The 1.7 Bcf/d ADCC Pipeline began commercial service at the start of the third quarter, connecting Permian Basin natural gas to Cheniere's Corpus Christi LNG export facility.
The 40-mile natural gas line runs from the terminus of the Whistler Pipeline in Agua Dulce, Texas, and provides Cheniere with direct access to Permian and Eagle Ford Shale volumes in addition to gas sourced along the Gulf Coast, according to a July 12 press release.
The pipeline, which officially started service on July 1, is designed to be expandable to 2.5 Bcf/d.
The 40-mile, 42-inch line is expected to help reduce flared volumes in the Permian Basin and further support U.S. LNG exports to global markets. East Daley Analytics said it does not expect a big shift in basin dynamics given that Whistler Pipeline already runs full at about 2.5 Bcf/d.
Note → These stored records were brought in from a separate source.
Relaxed crystal structures

K2SnI6 (I4/m), relaxed in r2SCAN+rVV10:
{"group": "I4/m", "cell": {"a": 7.74, "c": 12.128}, "sites": [["K", "4d", 0, 0.5, 0.25], ["Sn", "2a", 0, 0, 0], ["I", "4e", 0, 0, 0.2394], ["I", "8h", 0.1964, 0.3137, 0]]}

Hg2SnBr6 (P-1), relaxed in r2SCAN+rVV10:
{"group": "P-1", "cell": {"a": 6.498, "b": 6.553, "c": 6.651, "alpha": 100.26, "beta": 100.88, "gamma": 99.95}, "sites": [["Sn", "1a", 0, 0, 0], ["Hg", "2i", 0.4113, 0.6391, 0.596], ["Br", "2i", 0.9446, 0.2204, 0.3604], ["Br", "2i", 0.348, 0.9229, 0.2178], ["Br", "2i", 0.228, 0.3432, 0.9526]]}

Hg2SnBr6 (C2/m), relaxed in r2SCAN+rVV10:
{"group": "C2/m", "cell": {"a": 6.668, "b": 13.41, "c": 6.488, "beta": 97.31}, "sites": [["Sn", "2a", 0, 0, 0], ["Hg", "4h", 0, 0.3511, 0.5], ["Br", "4i", 0.675, 0, 0.2614], ["Br", "8j", 0.1785, 0.1771, 0.2421]]}

Au2SnBr6 (Fddd), relaxed in r2SCAN+rVV10:
{"group": "Fddd", "origin": 1, "cell": {"a": 7.829, "b": 10.127, "c": 28.6}, "sites": [["Sn", "8a", 0, 0, 0], ["Au", "16c", 0.125, 0.125, 0.125], ["Br", "16f", 0, 0.2473, 0], ["Br", "32h", 0.2548, 0.9886, 0.0653]]}

SnP2S6 (Fdd2), relaxed in r2SCAN+rVV10:
{"group": "Fdd2", "cell": {"a": 7.764, "b": 11.262, "c": 21.161}, "sites": [["Sn", "8a", 0, 0, 0], ["P", "16b", 0.1147, 0.0582, 0.1578], ["S", "16b", 0.2463, 0.0083, 0.0785], ["S", "16b", 0.2568, 0.0227, 0.2356], ["S", "16b", 0.0185, 0.2257, 0.1625]]}

SnP2Se6 (Fdd2), relaxed in r2SCAN+rVV10:
{"group": "Fdd2", "cell": {"a": 8.007, "b": 11.582, "c": 22.27}, "sites": [["Sn", "8a", 0, 0, 0], ["P", "16b", 0.1124, 0.0561, 0.1582], ["Se", "16b", 0.2533, 0.0026, 0.0781], ["Se", "16b", 0.2573, 0.0161, 0.2385], ["Se", "16b", 0.0113, 0.2319, 0.1627]]}

SnP2S6 (C2), relaxed in r2SCAN+rVV10:
{"group": "C2", "cell": {"a": 6.941, "b": 10.574, "c": 6.216, "beta": 107.5}, "sites": [["Sn", "2a", 0, 0, 0], ["P", "4c", 0.1678, 0.3181, 0.0625], ["S", "4c", 0.2314, 0.1592, 0.2586], ["S", "4c", 0.2702, 0.4724, 0.2561], ["S", "4c", 0.2572, 0.3253, 0.7807]]}

SnP2S6 (C2), relaxed in r2SCAN+rVV10:
{"group": "C2", "cell": {"a": 6.553, "b": 52.929, "c": 6.922, "beta": 109.54}, "sites": [["Sn", "2a", 0, 0, 0], ["Sn", "2b", 0, 0.0993, 0.5], ["Sn", "2a", 0, 0.1989, 0], ["Sn", "2b", 0, 0.2985, 0.5], ["Sn", "2a", 0, 0.398, 0], ["P", "4c", 0.0587, 0.0629, 0.1706], ["P", "4c", 0.0604, 0.1626, 0.6701], ["P", "4c", 0.0604, 0.2622, 0.1702], ["P", "4c", 0.0597, 0.3617, 0.6697], ["P", "4c", 0.177, 0.4612, 0.0549], ["S", "4c", 0.2473, 0.0313, 0.2448], ["S", "4c", 0.2441, 0.0938, 0.2773], ["S", "4c", 0.7874, 0.0643, 0.2497], ["S", "4c", 0.2506, 0.131, 0.7395], ["S", "4c", 0.246, 0.1934, 0.7787], ["S", "4c", 0.7897, 0.1638, 0.7504], ["S", "4c", 0.2504, 0.2306, 0.2396], ["S", "4c", 0.2463, 0.293, 0.2788], ["S", "4c", 0.7897, 0.2634, 0.2504], ["S", "4c", 0.2495, 0.3301, 0.741], ["S", "4c", 0.2436, 0.3927, 0.7759], ["S", "4c", 0.7882, 0.3632, 0.7491], ["S", "4c", 0.263, 0.4294, 0.2303], ["S", "4c", 0.2713, 0.4926, 0.2305], ["S", "4c", 0.2496, 0.4642, 0.7936]]}

SnP2S6 (Pnn2), relaxed in r2SCAN+rVV10:
{"group": "Pnn2", "cell": {"a": 5.977, "b": 6.404, "c": 10.337}, "sites": [["Sn", "2b", 0, 0.5, 0], ["P", "4c", 0.0014, 0.1749, 0.3301], ["S", "4c", 0.1803, 0.251, 0.1702], ["S", "4c", 0.1627, 0.2483, 0.4982], ["S", "4c", 0.676, 0.2593, 0.3321]]}

SnP2S6 (C2), relaxed in r2SCAN+rVV10:
{"group": "C2", "cell": {"a": 6.014, "b": 10.432, "c": 6.83, "beta": 106.53}, "sites": [["Sn", "2a", 0, 0, 0], ["P", "4c", 0.0548, 0.3328, 0.1694], ["S", "4c", 0.2368, 0.1685, 0.2541], ["S", "4c", 0.2498, 0.4928, 0.2522], ["S", "4c", 0.7562, 0.3366, 0.2512]]}

SnP2S6 (C2), relaxed in r2SCAN+rVV10:
{"group": "I2", "cell": {"a": 6.027, "b": 83.59, "c": 6.858, "beta": 107.06}, "sites": [["Sn", "2a", 0, 0, 0], ["Sn", "2b", 0.5, 0.0611, 0], ["Sn", "2a", 0, 0.1235, 0], ["Sn", "2b", 0.5, 0.1858, 0], ["Sn", "2a", 0, 0.2482, 0], ["Sn", "2b", 0.5, 0.3105, 0], ["Sn", "2a", 0, 0.3729, 0], ["Sn", "2b", 0.5, 0.4351, 0], ["P", "4c", 0.0594, 0.0406, 0.1691], ["P", "4c", 0.5565, 0.1026, 0.1691], ["P", "4c", 0.0562, 0.165, 0.1692], ["P", "4c", 0.5562, 0.2273, 0.1692], ["P", "4c", 0.0562, 0.2897, 0.1692], ["P", "4c", 0.5563, 0.352, 0.1692], ["P", "4c", 0.0571, 0.4144, 0.1693], ["P", "4c", 0.5598, 0.4764, 0.1693], ["S", "4c", 0.2495, 0.0203, 0.25], ["S", "4c", 0.2532, 0.0606, 0.2519], ["S", "4c", 0.7623, 0.0406, 0.2513], ["S", "4c", 0.7395, 0.0821, 0.2534], ["S", "4c", 0.7528, 0.1225, 0.2522], ["S", "4c", 0.2593, 0.1031, 0.2509], ["S", "4c", 0.2386, 0.1444, 0.254], ["S", "4c", 0.2524, 0.1849, 0.2521], ["S", "4c", 0.7587, 0.1654, 0.2505], ["S", "4c", 0.7385, 0.2068, 0.254], ["S", "4c", 0.7524, 0.2472, 0.2521], ["S", "4c", 0.2587, 0.2278, 0.2505], ["S", "4c", 0.2385, 0.2692, 0.254], ["S", "4c", 0.2524, 0.3096, 0.2522], ["S", "4c", 0.7587, 0.2901, 0.2505], ["S", "4c", 0.7386, 0.3315, 0.254], ["S", "4c", 0.7526, 0.372, 0.2523], ["S", "4c", 0.2588, 0.3525, 0.2505], ["S", "4c", 0.24, 0.3939, 0.253], ["S", "4c", 0.2551, 0.4342, 0.2544], ["S", "4c", 0.7598, 0.4147, 0.2505], ["S", "4c", 0.7501, 0.4561, 0.2415], ["S", "4c", 0.7612, 0.4961, 0.2668], ["S", "4c", 0.2668, 0.4784, 0.2564]]}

Alex Gafford, an analyst at East Daley, said the ADCC Pipeline is designed to transport to support Cheniere’s Stage 3 expansion at Corpus Christi with supply connections into Whistler and Agua Dulce hub.
“Cheniere is building seven midscale trains capable of producing over 10 Mtpa of LNG (~1.3 Bcf/d),” Gafford said in an email. “In Cheniere’s 1Q24 earnings update in May, executives said the CCL Stage 3 expansion is on track to make first LNG by YE24, and predicted that all seven trains would be brought into service over the 2025-26 period.”
The ADCC line will give Cheniere more flexibility to source gas at Corpus Christi, particularly in in the second half of 2024 and early 2025, when demand from the Stage 3 expansion is unavailable.
Currently, the facility is only served by the Corpus Christi Pipeline.
“The new pipe will move Permian gas further downstream via Whistler and provide access to Eagle Ford supply at the Agua Dulce hub,” he said.
However, East Daley does not expect a big shift in basin dynamics with ADCC online, given that Whistler Pipeline already runs full at ~2.5 Bcf/d to Agua Dulce, Gafford said.
“Looking further out, we expect new LNG demand from projects like CCL Stage 3 will create big shifts in the South Texas market later this decade,” he said. “However, Matterhorn pipeline is expected to start taking line fill this month and be fully operational by September adding 2.5 Bcf/d of egress from the Permian into the Katy market.”
Matterhorn will provide much needed egress from the Permian and will lift Waha pricing out of the negatives through 2026.
The ADCC Pipeline 70% owned by Whistler Pipeline LLC, a joint venture between WhiteWater (50.6%), MPLX LP and Enbridge (19%). The remaining 30% is wholly owned by Cheniere.